◆ DOCUMENT SEGMENT

--- START ---

All The Tropes:Works Page Guidelines

    Everything About Fiction You Never Wanted to Know.

    Tropes have no meaning without works to provide them context. To that end, we have Works pages. These pages document information about individual works and the tropes they use. Any work can have a page if someone is willing to make it.

    Work pages are created with the Works template. This template automatically lays out the proper structure for a work page and assigns it to both the Works category and its own category. The easiest way to start a page with the Works template is to use the Page Creator (which can be found in the "Troping Utilities" section of the menu which appears along the left edge of every page). Simply go to that page, enter the name of the work in the bottommost field (where it says "Enter new work name") and press the "Create Works Page" button.

    There are also several other templates – such as {{tropelist}}, {{franchisetropes}}, {{tropenamer}}, {{tropemaker}} and {{tropecodifier}}, among others – which can be used to mark and set off specialized subsections that a work page may contain. We also have a stock spoiler warning template, {{Unmarked Spoilers}}, for pages which need it.

    Below are a few guidelines for creating a new works page on All The Tropes. Unlike tropes, there is no vetting or refinement process involved – if you want to create a page for a work, go right ahead! Works Pages Are a Free Launch.

--- END ---

◆ DESCRIPTION OF THE TASK
According to the works page guidelines, what is the easiest way to start a page with the Works template?

◆ INFORMATION SUPPLIED
--- START ---

tetragonal CTe₂ (carbon ditelluride) (P4₂/mnm) was studied in HSE06+D3 (remark: doubtful: two programs disagree under rVV10), where its conduction-band effective mass equals 0.74 mₑ.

Formula & Space group & System & Method & Volume per atom [Å3/atom] & experiment \\
\hline
CdZn$_{2}$S$_{3}$ (cadmium zinc sulfide) & #119 & - & Stillinger-Weber (force field) & 21 & - \\
ordered Ta$_{0.5}$Nb$_{0.5}$P & #7 & - & DFT (PBEsol) & 16 & - \\
K2PtBr4 & P4/mmm & +2% biaxial strain in the (001) plane & DFT (PBEsol) & 34 & - \\
B2 RuAl & Pm-3m & - & r2SCAN meta-GGA & 13 & volume 13.39 Å³/atom (diffraction) \\
Hf2Si & I4/mcm & - & SevenNet-l3i5 (machine-learned potential) & 19 & - \\
A15 trivanadium silicide & - & at 6 GPa & r2SCAN meta-GGA & 12 & V3Si (Pm-3n) at ambient pressure: volume 13.15 Å³/atom (diffraction) \\
ordered Ga$_{0.5}$Al$_{0.5}$P & #115 & - & DFT (PBEsol) & 20 & - \\
rock-salt zirconium(IV) carbide & - & - & DFT-LDA & 13 & volume 12.98 Å³/atom (298 K, diffraction) \\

--- END ---

◆ EXERCISE ANSWER
Using the Page Creator.